For some of the Scientologists' counsel, however, the recusal strategy had gone too far. There was apparently opposition within the ranks to these motions and the way they were prepared. One lawyer, Michael Nussbaum, who represented two of the defendants, didn't sign the papers and withdrew as trial counsel. The affidavit in support of this motion was filed by Morris Budlong, one of the extradited defendants, after he listened to various tapes and spoke to Hirschkop. Among the prejudicial remarks that Budlong attributed to Judge Richey were: that Richey's death threats emanated from Scientologists; that Jim Jones and Scientologists were "all the same"; that it would be a "feather in his hat" to convict the Scientologists; and that Richey had told another judge that Scientologists were spreading rumors about him as part of a "plot" to discredit him. A cryptic footnote to the affidavit declined to provide details of the alleged rumors about Richey, citing "respect for the court as an institution." But Hirschkop and other defense counsel knew the details of the plot Richey alluded to. They had gotten them from Bast, who says he had combed the Los Angeles area for information about Judge Richey's personal habits, interviewing motel and restaurant employees and making videotapes and recordings. The information not revealed in the motion was taken by Bast to political columnist Jack Anderson. The central figure in bast's story was a self-professed Los Angeles prostitute who worked the Brentwood Holiday Inn, the motel where Richey stayed during the Los Angeles hearings.

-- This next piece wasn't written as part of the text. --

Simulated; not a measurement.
{"formula": "Th3P4", "space_group": "I-43d", "property": "orbital make-up of the electronic states", "method": {"name": "r²SCAN, with Löwdin's projections of the states", "program": "our DFT code", "known_error": "In our tests on 61 crystals, our DFT code and VASP agreed within 0.05 eV on a centre and 1 point on a share nine times in ten, but another choice of orbitals often changes a share by 10 to 60% of itself, and typically moves a centre by 0.1 eV, or by 0.3 for an early metal's d and 0.7 for a metal's p."}, "notes": ["Our DFT code projects the states on free atoms' orbitals, made orthogonal by Löwdin's method, and our own script averages over energy, so counts and shares are approximate.", "A shell's centre is the mean energy of the middle 80% of its filled states, over all its element's atoms, and its marks are the means around their 10% and 90% points. Its count includes its share of the bonds, so a formally empty shell has one too.", "Energies are from the valence-band top, and states are counted down to −12 eV, or −17 for Th 6d and P 3p. A shell may have gaps between its marks, so its centre is a mean and needn't be a level. Weight in a distant band can pull a mark far out, and the centre too.", "The shares of the highest filled and the lowest empty state are means over any states that are degenerate with them. Those within 0.3 eV can differ, since a flatter band nearby can outweigh that state.", "In reality the 5f states of Th are much changed by spin–orbit coupling and by correlation, which are left out, so their figures are only a rough guide.", "The rest of the states lies in shells that aren't named, such as most elements' outer s, or in no orbital, as between the atoms. Most metals' empty p shells aren't projected on, so their neighbours' counts and shares take in part of that weight.", "The d shell of Th is wide enough to take in part of the neighbours' states, so its weight in the filled states can be too high.", "The f shell of Th is empty in the free atom, so its count is mixed in from other states, and its weight in the filled states depends much on the projection.", "r²SCAN puts the empty f levels of Th too low, so their share of the lowest empty states can be too high.", "These states are calculated without spin–orbit coupling, which would split Th 5f and Th 6d.", "The remaining notes are on the crystal's structure and ground state.", "With spin–orbit coupling a gap in r²SCAN is usually too narrow, so it needn't be nearer the real one than the gap without."], "values": {"filled_shells": {"Th 6d": {"electrons_per_atom": 2.5, "centre_eV": null, "lower_mark_eV": null, "upper_mark_eV": -0.8}, "Th 5f": {"electrons_per_atom": 0.6, "centre_eV": -1.45, "lower_mark_eV": -5.1, "upper_mark_eV": -0.2}, "P 3p": {"electrons_per_atom": 3.6, "centre_eV": -2.07, "lower_mark_eV": -3.8, "upper_mark_eV": -0.6}}, "shares_within_0.3_eV_of_the_valence_band_top_percent": {"P 3p": 63, "Th 5f": 20, "Th 6d": 14, "the rest": 4}, "shares_within_0.3_eV_of_the_conduction_band_bottom_percent": {"Th 6d": 64, "Th 5f": 22, "P 3p": 8, "the rest": 6}, "shares_of_the_highest_filled_state_percent": {"P 3p": 65, "Th 5f": 23, "Th 6d": 9, "the rest": 4}, "shares_of_the_lowest_empty_state_percent": {"Th 6d": 72, "Th 5f": 18, "P 3p": 5, "the rest": 6}}, "structure": {"cell": {"a": 8.674}, "sites": [["Th", "12a", 0.375, 0, 0.25], ["P", "16c", 0.078, 0.078, 0.078]], "relaxed_in": "r²SCAN", "starting_structure": "a measured one from the Crystallography Open Database"}, "ground_state": {"method": "r²SCAN", "program": "our DFT code", "energy_above_hull_meV_per_atom": 0, "magnetic_order": "none"}, "notes_on_the_results": {"notes": ["Part of Th 6d lies far down, among the s bands, which pull its lower mark down to −9.3 eV, and can pull its centre too, which comes out at −3.08 eV, so neither is given as a value.", "The remaining notes are on the crystal's structure and ground state.", "At its size, the gap in r²SCAN is typically 20 to 40% too narrow, by our tests, and can be under half the real one."]}, "run_times": {"this_property": ["Our DFT code, r²SCAN single point with density of states (14 atoms, 5×5×5 k-mesh, 9×9×9 k-mesh for the density of states): 21 s on 16 vCPUs (AMD EPYC)."]}}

In a video recording shown to Gary Cohn, a reporter for Anderson, the prostitute recalled "in titillating detail," according to Cohn, an encounter with Judge Richey at the motel and his procurement of her services. According to Cohn, Bast also showed results of lie detector tests conducted by Cain to demonstrate that the prostitute was telling the truth; a tape recording of Perry, the U.S. marshal, claiming Judge Richey said, "Let's go get a woman"; and a tape recording of Dourian, the court reporter, saying Richey "was always picking up girls." Cohn says that he was initially skeptical of the story because he was aware that Bast was employed by the Scientologists. But he says he had often worked with Bast and trusted him. He says he considered but rejected the possibility that the prostitute was herself a Scientologist, planted to entrap the Judge. Bast says only that his discovery of the prostitute was "accidental," that he paid her $1,200, that she is not a Scientologist and that she is no longer streetwalking. Cohn wrote the column, which later appeared under Anderson's by-line, focusing on Bast's investigation and Richey's procurement of a prostitute. Cohn adds that he is now "not happy" with the way the column was written. In his affidavit, Dourian, the court reporter, who has heard the tapes he stole from Cain's pocket, denies the remarks attributed to him. Newspapers that subscribe to Anderson's column received the Judge Richey story around July 11, a week before its release date of July 18. Some of them balked at running it -- the New York Daily News decided not to publish it -- and The Washington Post used it only after extensive conversations with Cohn. Cohn says he never reached Richey for comment, and although Post editor Ben Bradlee says he is sure "we did call (Richey) about the column," no comment from Richey appeared in the Post's version, either.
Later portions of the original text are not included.